Sugarbush is located in the Mad River Valley, also the home of the Mad River Glen Ski area. The current incarnation of Sugarbush was formed when the Sugarbush Resort acquired neighboring Glen Ellen ski area in 1979. In 1995, an 11,000 foot long chairlift, the Slide Brook Express, was built to connect the two resorts.
In October of 2001, Summit Ventures bought the entire resort from American Skiing Company. Summit Ventures is headed by Win Smith, a long-time Sugarbush skier who can be spotted on the slopes and in the lodges on a near-daily basis. With a private ownership group made up of skiers, the mountain has seen steady improvement in facilities since 2001. One major new lift has been installed, many modern snowmaking guns have been added, the Lincoln Peak base lodge was torn down and reconstructed, two major condominium complexes have been built, and two significant skier services buildings (ski school, rentals, children’s programs, ticket offices, etc.) have been added.To skiers who have not been at Sugarbush since the turn of the century, it really is a completely different mountain, at least at the base.

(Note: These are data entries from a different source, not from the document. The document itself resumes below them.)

At the ωB97X-D3(BJ) level, gaseous TiCp2Me⁺ (singlet, cation of: bis(cyclopentadienyl)(methyl)titanium) shows a shortest distance from the central titanium atom to a ligand carbon atom of 2.063 Å, a center-to-ligand d_max(Ti–C) of 2.333 Å, a ∠(C–Ti–Cp_cent) of 109 ° and a Cp(centroid)–Ti–Cp(centroid) angle of 140 °.
According to ωB97X-D3(BJ), gaseous CoH(OSi(NH2)3)Cp(CO) has an electric dipole magnitude of 3.24 D.
At the CCSD(T) with measured sublimation enthalpies level, the reaction Rh(EtCp)(CO)2(g) + 16 H2O(g) → Rh(s) + 9 CO2(g) + 41/2 H2(g) shows a ΔH_298K for the reaction of 6.20 eV.
At the harmonic transition-state theory on rev-vdW-DF2 level, the reaction Al(dmap)I* → AlI* + dmap* on Al/Ni-terminated NiAl(110) (dmap: 1-dimethylamino-2-propoxide) (remark: this method missed its lab check on barriers) shows a decadic logarithm of the forward rate coefficient in s⁻¹ at 200 °C of -3.9, a decadic logarithm of the forward rate coefficient in s⁻¹ at 300 °C of -0.9, a decadic logarithm of the forward rate coefficient in s⁻¹ at 400 °C of 1.2 and a log10 of the reverse rate constant in s⁻¹ at 300 °C, per site at unit coverages of 7.4.
According to r²SCAN, an In atom (with a share of the trapped electrons; neighbours O at 2.03, 2.19 and 2.20 Å; nearest metal In at 2.77 Å; 1.98 Å from the defect) at an O vacancy (charge 0; the missing O was bonded to 3 In and 1 Zn; nearest metals In at 1.5 Å, In at 2.0 Å, Zn at 2.8 Å, In at 2.8 Å and In at 3.3 Å) in amorphous InGaZnO4 with a low mass density of 5.24 g cm⁻³ (remark: not checked against measurements; a learned potential made the glass; with the core hole its sign may differ) has an initial-state ΔBE(In 1s) vs. the In mean in the defect-free film of 0.18 eV and an initial-state contribution to the In 1s binding energy shift, referenced to the same atom with no defect present of 0.16 eV.
At the RPBE//rev-vdW-DF2 level, the H-transfer step from adsorbed BHCl2 to the Mo(110) surface, BHCl2* → BCl2* + H* shows an activation energy from the adsorbed reactant of 0.51 eV and an apparent activation barrier, referenced to the gas-phase reactant of -0.92 eV.
According to PBEsol, HfO2, polar orthorhombic phase (Pca21) ((101)-oriented film, -3% biaxial strain) (remark: not checked against measurements) has an a of 5.230 Å, a lattice constant b of 4.867 Å and a c-axis lattice constant of 5.035 Å.
According to r²SCAN, an O atom (bonded to 2 In, 1 Ga and 1 Zn; 3.11 Å from the defect) at an O vacancy (charge 0; the missing O was bonded to 3 In and 1 Ga; nearest metals Ga at 1.6 Å, In at 1.9 Å, In at 2.4 Å, In at 2.4 Å and Ga at 3.5 Å) in amorphous In-Ga-Zn oxide (In:Ga:Zn = 2:1:2) (remark: such values missed their lab check; a learned potential made the glass) has a ¹⁷O C_Q of -3.25 MHz and a quadrupolar asymmetry of 0.83.
At the rev-vdW-DF2//r2SCAN+rVV10 level, the reaction O-H* + MoOCl4 → O-MoCl4(OH)* on OH-passivated 4H-SiC(0001) (one Si–OH bond per topmost Si) (0.98 nm² surface unit cell) (remark: r2SCAN+rVV10 missed its lab check on barriers; a lower path may exist; an electron probably moves on adsorption; on the hexagonally stacked one of this polytype's two terraces) shows a surface reaction barrier starting from the adsorbed state of 1.31 eV.
According to transition-state theory on optB88-vdW//r2SCAN+rVV10, the reaction Hf(OiPr)4 → C12H27HfO4* + H* (by C-H scission; Hf(OiPr)4 = tetraisopropoxohafnium) on bare (0001) face of ruthenium (at a gas pressure of 10 Pa, in a 1.57 nm² simulation cell) (remark: r2SCAN+rVV10 missed its lab check on sticking probabilities; assumes that the H is carried off; with estimated vibrations) has a log10 of the net rate per site in s⁻¹ at 150 °C, ignoring competing reactions of 4.1, a log10 of the net rate per site in s⁻¹ at 250 °C, ignoring competing reactions of 4.1, a log10 of the net rate per site in s⁻¹ at 350 °C, ignoring competing reactions of 4.0 and a log10 of the net rate per site in s⁻¹ at 450 °C, ignoring competing reactions of 4.0.
At the LAK on r2SCAN geometries level, an O atom (bonded to 3 In; 2.56 Å from the defect) at interstitial H (charge +1; as a hydroxyl; nearest metals In at 2.6 Å, Zn at 2.6 Å, In at 2.7 Å, In at 2.8 Å and Ga at 3.2 Å) in amorphous oxide with a metal composition of In:Ga:Zn = 4:1:1 (remark: such values missed their lab check; a learned potential made the glass; the sign means little, as η is near 1) shows a ¹⁷O C_Q of 5.12 MHz.
At the ωB97X-D3(BJ) level, the pre-reactive complex for the silylation reaction Al(CH3)2Cl + SiH2Cl2 → Al(SiHCl2)(CH3)Cl + CH4 in the gas phase (spin multiplicity 1) shows a distance between the H and C atoms that become bonded in the reaction of 3.46 Å and a Mayer bond order of the new H–C bond made by the reaction of 0.00.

But, the real appeal of Sugarbush is on the hill itself. This is a mountain populated by hard-core skiers who love difficult terrain. Only 20% of the resort’s 111 official trails are designated as easy (green) terrain, while nearly twice that many trails are listed as expert terrain. In addition to the numerous expert trails, Sugarbush has officially opened many tree runs that used to be known only to locals. For years, there were only four tree runs on the map at Lincoln Peak. Now, there are many more, and some of them offer some of the most challenging skiing in the east. Plus, many more routes exist, many of them well known, but only to the locals.
One of the highlights of Sugarbush is the Castlerock ski area, which is very much like a miniature Mad River Glen tucked into the center of Lincoln Peak. There is no snowmaking, grooming is infrequent, although it happens occasionally, the area is served by a somewhat slow double chair that deliberately limits the number of skiers on the four main trails, multiple side trails, and numerous tree lines in this area.

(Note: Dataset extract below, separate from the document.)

First-principles data

crystal & symmetry & case & experiment & functional & remark & result \\
\hline
Zn3GeO4 & P1 & - & - & r2SCAN & - & E_onset (α = 10 μm⁻¹) 3.001 eV; optical reflectance for 589 nm light 14.26 %; refractive index at 589 nm 2.213; imaginary refractive index (589 nm) 0.000; refractive index at 193 nm 1.630; imaginary refractive index (193 nm) 0.843 \\
AgAlO2 & Pna21 & +0.5% uniaxial strain along [010] & - & PBEsol & - & E_onset (α = 10 μm⁻¹) 3.480 eV; optical reflectance for 589 nm light 13.43 %; refractive index at 589 nm 2.137; imaginary refractive index (589 nm) 0.183; refractive index at 193 nm 2.021; imaginary refractive index (193 nm) 0.887 \\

Another popular destination is the Slide Brook Basin, which is accessed from the North Lynx chair. No grooming or snow-making exist here, and the entire bowl is “ski at your own risk”. However, most of the trails are easy to follow and most have moderate grades. The skiing is moderately difficult and very remote. Skiers return to the main mountain via shuttle bus after skiing the Slide Brook Basin. Please be sure the busses are running before entering this terrain and do not ski here alone. Groups of 3 or more are recommended for safety reasons.

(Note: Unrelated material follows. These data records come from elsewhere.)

{"formula": "Nb4ZnSi(101) surface", "sg": "P4/mcc", "case": "7.8 Å film", "xc": "HSE12", "E_vac − EF [eV]": 4.03}
{"formula": "V5WRu4(101) surface", "sg": "P4/mmm", "case": "11.7 Å film", "xc": "GGA-PBEsol", "E_vac − EF [eV]": 4.17}
{"formula": "Pt2Ag", "case": "(11-20) film, about 12 Å thick ({110} on the underlying cubic axes), with Au for the outermost Ag", "xc": "HSE06 hybrid DFT", "E_vac − EF [eV]": 5.21}
{"formula": "Y2CoZn(110) surface", "sg": "Fm-3m", "case": "12.0 Å film", "xc": "r²SCAN+rVV10", "E_vac − EF [eV]": 3.42}
{"formula": "TiTa4W5(110) surface", "sg": "P4/mmm", "case": "9.0 Å film", "xc": "HSE06 hybrid DFT", "E_vac − EF [eV]": 4.96}
{"formula": "Sc2IrPt", "sg": "P4/mmm", "case": "(110) surface, 4.5 Å film", "xc": "N12", "E_vac − EF [eV]": 3.37}
{"formula": "Al2S3", "case": "Zn substituting for Al (6-fold site) in a sheet, 1 in 8", "xc": "HISS", "remark": "doubtful", "E_vac − EF [eV]": 7.32}
{"formula": "LaNi3Zn2", "case": "(110) slab, about 12 Å thick (on the ordered crystal's own axes), with Pt for the outermost Ni", "xc": "HSE12", "E_vac − EF [eV]": 3.82}
{"formula": "Pd3Te2(110) surface", "sg": "Cmcm", "case": "3.7 Å film", "xc": "HSE06 hybrid DFT", "E_vac − EF [eV]": 4.78}
{"formula": "BaMg2Ag2Ga2(11-20) surface", "sg": "R-3m", "case": "11.3 Å film", "xc": "GGA-PBEsol", "E_vac − EF [eV]": 3.71}
{"formula": "Sc2RhZn(110) surface", "sg": "P4/mmm", "case": "6.8 Å film", "xc": "GGA-PBEsol", "E_vac − EF [eV]": 3.77}
{"formula": "ScSbSe", "case": "(110) slab, about 11 Å thick (on the ordered crystal's own axes), with In for the outermost Sc", "xc": "GGA-PBEsol", "E_vac − EF [eV]": 3.82}
{"formula": "Bi2AsS", "sg": "R-3m", "case": "(11-20) surface, 8.0 Å film", "xc": "r²SCAN+SOC", "E_vac − EF [eV]": 4.18}
{"formula": "CrAl3", "sg": "P63/mmc", "case": "(0001) surface, 4.5 Å film", "xc": "WC", "E_vac − EF [eV]": 4.20}
{"formula": "NbCr2Se6", "case": "neutral vacancy on the Se sublattice (V_Se) (next to 1 Cr and 2 Nb) in a sheet, 27-atom cell", "xc": "HSE06 hybrid DFT", "remark": "doubtful: this k-mesh is coarse for a metal", "E_vac − EF [eV]": 5.66}
{"formula": "Ba2Pt6GaAs", "sg": "R-3m", "case": "(11-20) surface, 13.4 Å film", "xc": "BEEF-vdW", "E_vac − EF [eV]": 4.48}
{"formula": "ordered Hf0.5Ti0.5Pd2Al(11-20) surface", "sg": "P-6m2", "case": "10.6 Å film", "xc": "r²SCAN+D3(BJ)", "E_vac − EF [eV]": 4.49}
{"formula": "YAg2Al(110) surface", "sg": "Fm-3m", "case": "11.9 Å film", "xc": "r2SCAN meta-GGA", "E_vac − EF [eV]": 3.61}
{"formula": "Rh2PdZn3(101) surface", "sg": "P4/mmm", "case": "11.3 Å film", "xc": "SOGGA", "E_vac − EF [eV]": 4.30}
{"formula": "WNi2", "case": "(110) film, about 11 Å thick ({111} on the underlying cubic axes), with Pd for the outermost Ni", "xc": "AM05", "E_vac − EF [eV]": 5.15}
{"formula": "Hf4GaAsN2(11-20) surface", "sg": "P-6m2", "case": "8.2 Å film", "xc": "r2SCAN meta-GGA", "E_vac − EF [eV]": 3.47}
{"formula": "CrAl(110) surface", "sg": "P4/nmm", "case": "12.6 Å film", "xc": "DFT-LDA", "E_vac − EF [eV]": 4.65}
{"formula": "HfPtCuIn(110) surface", "sg": "F-43m", "case": "4.6 Å film", "xc": "HSEsol+SOC", "E_vac − EF [eV]": 4.36}
{"formula": "Ni6Cu5Al(001) surface", "sg": "Immm", "case": "5.3 Å film", "xc": "r²SCAN+rVV10", "E_vac − EF [eV]": 4.94}
{"formula": "HfCoGe(001) surface", "sg": "Pnma", "case": "14.2 Å film", "xc": "r2SCAN meta-GGA", "E_vac − EF [eV]": 3.73}
{"formula": "ZrBi(001) surface", "sg": "P4/nmm", "case": "12.5 Å film", "xc": "r2SCAN meta-GGA", "E_vac − EF [eV]": 4.42}
{"formula": "In3Te(001) surface", "sg": "Pnma", "case": "16.1 Å film", "xc": "DFT-LDA", "E_vac − EF [eV]": 4.16}
{"formula": "SrMg5Pd2", "sg": "Immm", "case": "(010) surface, 4.1 Å film", "xc": "r2SCAN meta-GGA", "E_vac − EF [eV]": 3.09}
{"formula": "BaSnCuSe3", "sg": "P21/m", "case": "(001) surface, 8.6 Å film", "xc": "HSE06 hybrid DFT", "remark": "doubtful: this k-mesh is coarse for a metal", "E_vac − EF [eV]": 4.98}
{"formula": "TaW6", "case": "(10-10) slab, about 10 Å thick ({541} on the underlying cubic axes), with Mo for the outermost W", "xc": "HISS", "E_vac − EF [eV]": 4.59}
{"formula": "Mg2PdSn2(001) surface", "sg": "I41/amd", "case": "14.7 Å film", "xc": "vdW-DF2", "E_vac − EF [eV]": 3.74}
{"formula": "Sc3Zr", "sg": "P63/mmc", "case": "(0001) surface, 5.1 Å film", "xc": "r2SCAN meta-GGA", "E_vac − EF [eV]": 3.74}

Mt. Ellen tends to be a bit colder and windier than Lincoln Peak, and it has an older and more rustic base lodge. It is also less crowded and offers excellent terrain. The steepest on-trail pitch at Sugarbush can be found on skier’s right as you enter the FIS trail from the summit quad. Bravo and Black Diamond offer large moguls that will challenge anyone. Tree runs found off of Exterminator, Bravo and Tumbler are fun and challenging. But, many easier trails can be found as well. Walt’s is a perfect example of a remote-feeling and fun trail for the non-experts.
Back at Lincoln Peak, check out Stein’s Run or Ripcord for steeps. If you want a more natural and remote experience while still on trails, look to Paradise or Rumble. Using appropriate safety precautions enter the Long Trail from Paradise and seek out numerous steep tree lines. Inbounds, look to the tree runs Gangster’s Grotto or Stein’s Woods for steeps, or Eden, Race Course Woods, or Deeper Sleeper for moderately easy tree lines. Beginners should stick to the Gate House chair at Lincoln Peak and the Inverness or GMX chairs at Mt. Ellen. Intermediate skiers can easily make to the summit of any chair except Castlerock and expect moderate cruising terrain to the bottom.
At the end of the day, be sure to stop in at the Castlerock Pub, and let Shawn Fuschetto serve you a beverage from a broad selection of Vermont-made beverages.